Even if that's not the case you can still get caught with a meet-in-the-middle approach if the attacker has some known plaintext (that is, they have some plaintext with the corresponding encrypted text and are attempting to extract your key) which does pretty much what it says, encrypting one way and decrypting the other to meet in the middle. Using such a scheme you can extract the keys with only marginally more effort than for single encryption.

Intuition doesn't work well in crypto

[billstewart]

Any sentence beginning with Seems like encrypting twice is likely to be doomed to bogosity, unless there's a later clause in it like but that's not what really happens. Crypto not only depends on a lot of deep math, it also depends on a lot of cryptographers spending time following bits around to see where they go and how to break them.

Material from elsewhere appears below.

Calculated properties

antiperovskite Sr3SbN (space group Pm-3m) (element: Sr) was studied in r2SCAN, harmonic, where its lowest zone-center optical phonon frequency (r2SCAN, negative if imaginary) equals 79 1/cm, its r2SCAN frequency of the highest-lying Γ phonon before the LO-TO correction equals 247 1/cm, its min. cell-doubling phonon freq. (r2SCAN, imaginary as negative) equals 28 1/cm, its r2SCAN most negative phonon frequency (0 if no imaginary modes) equals 0 1/cm, its upper limit of the r2SCAN phonon spectrum equals 420 1/cm and its ⟨ωph⟩ (r2SCAN) equals 149 1/cm.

Sometimes things do what your mathematical intuition tells you, if you're mature enough in the field to have a solid intuition, but often they don't. Problems can be very hard if looked at from one direction and very easy (or at least less hard) when looked at from another direction, and a cryptographer's job is to make sure they've checked out _all_ the directions because it only takes one weak one to break something. NP-complete problems are especially that way - they're potentially useful for crypto because there's one easy direction if you know the key, but many problems can't be transformed in a way that you can use the easy path and the attacker's stuck on the hard paths.

But even the bit-twiddly algorithms, like most hash functions or the S-box building blocks inside Feistel-structured algorithms, can often be cracked by people examining them closely enough to find conditions under which they can deduce bits. For instance, MD5 is pretty much busted these days.

And both mathematical crypto and bit-twiddly crypto has to worry about Moore's Law and brute force - some algorithms scale well, so you can double the strength of an N-bit key by adding 1 bit or maybe logN bits, while others don't, or they form groups so that encrypting a message multiple times with an N-bit key still only gives you N bits of strength (leaving aside pathological cases like rot13.)

Re:Meet in the middle attack

[swillden]

The block size is still 64-bit, which means 2^64 possible combinations versus the 2^128 for ideal 128-bit.

When talking about block ciphers, block size and key size are separate things. Generally, if you say algorithm X is an n-bit cipher, you're talking about key size, not block size. Given use of good block chaining modes, ciphers with larger block sizes don't really offer significant additional security.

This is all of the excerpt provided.